The complex civil and restoration works included the reconstruction of a (replica) vaulted masonry structure which was part of the original building that had been torn down by the British at the turn of the 20th century in order to make way for more silo storage. Scaffolds and arched-steel temporary formwork allowed the beginning of the transformation of a once-open volume at three levels to be re-roofed into separate levels by using traditional masonry vaulted structures that were inherent to the original building.

Another radical intervention was the removal of some architecturally insensitive conversion interventions done in the 1970s. One of these was the concrete clad main staircase. This was removed, (whilst leaving traces for future interpretation) and the building volume reinstated. The original masonry staircase at the lower levels that had been lost in this process, was replicated and reconstructed.

The most imposing restorative intervention was nevertheless the volume of the large silo and the way this was addressed. From an abandoned and dangerously dilapidated space lying in a state of disrepair for decades, with collapsing roofs, to major restorative interventions. These interventions saw the remnants of the original steel silo supporting structure reinstated and all the surviving and salvageable concrete parts of the silo structure carefully restored. The engineering challenge was the installation of a reversible large hanging steel structure that supports the upper 2 floors at first and second floor level. This was achieved by directly suspending these floors off a series of large steel beams just below the newly reconstructed roof and thus allowing four levels of floor space to be recouped within the same volume.

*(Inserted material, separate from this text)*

tetragonal AuAg$_{2}$Zn (P4/mmm, No. 123), in the unit cell of AuCu$_{2}$Zn by r2SCAN+SOC -> density of states within about 0.2 eV of the Fermi energy 0.252 states/eV per atom
tetragonal Nb$_{3}$Te$_{2}$ (I4/mmm, No. 139), biaxially strained by +2% in the (001) plane by LDA -> density of states within about 0.2 eV of the Fermi energy 0.564 states/eV per atom
tetragonal CaAgMgSi$_{2}$ (I$\bar{4}$m2, No. 119) by LDA -> density of states within about 0.2 eV of the Fermi energy 0.189 states/eV per atom
orthorhombic CaLaIrZn (Amm2, No. 38) by r2SCAN+SOC -> density of states within about 0.2 eV of the Fermi energy 0.636 states/eV per atom, Fermi velocity averaged over the Fermi surface 3.533 10⁵ m/s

The remains of the area known as the ‘Arsenale’ were in a serious state of dilapidation and the restorative interventions to the floors and walls exposed the specialised restoration team of experts to practically all aspects one could encounter for the restoration and conservation of masonry buildings in very poor
condition …and all in one space! The area was restored to its original beauty and the masonry vaulted roofs at the upper level overlooking the rear street were reconstructed back to the original building stereotomy. The adjacent space originally used as corn stores were likewise reinstated and the large internal building height exploited by introduction of a reversible mezzanine structure accessible from the road on the rear.

The internal courtyard that had been lost when it was built and roofed over at different levels up to roof level, was painstakingly dismantled stone by stone and concrete elements sectioned off and carefully lifted out of the area. Another masonry engineering challenge was the returning of the imposing and majestic masonry balcony circulating the internal courtyard, resting on large corbels and that had been lost when the aforementioned courtyard was built up. This was reconstructed back to its former splendour. The same treatment was reserved for the adjacent volumes and spaces at ground floor and that now complement the newly restored rear quarters of the ex-Bakery building.

The large hall at second floor level was also part of the project and the timber roof and stone slab were very close to the end of their safe serviceable life. A decision to install a new timber beam roofing structure was made, whilst keeping the same language and stereotomy of the original natural timber beams and stone slabs. The roofs were then finished to modern energy efficient standards including insulation and appropriate waterproofing methods that allowed the exploitation of the external roof surface, previously an inaccessible and dangerous space.

It was only thanks to the Norwegian funds that these works could be initiated and today the building stands structurally proud of its origins. The snowballing effect of these funds that indeed projected a new image for the Maritime Museum prompted the Government to dedicate additional funds to ensure that in the coming years, the holistic experience of the Museum experience will reach the standards of the world’s finest in this segment.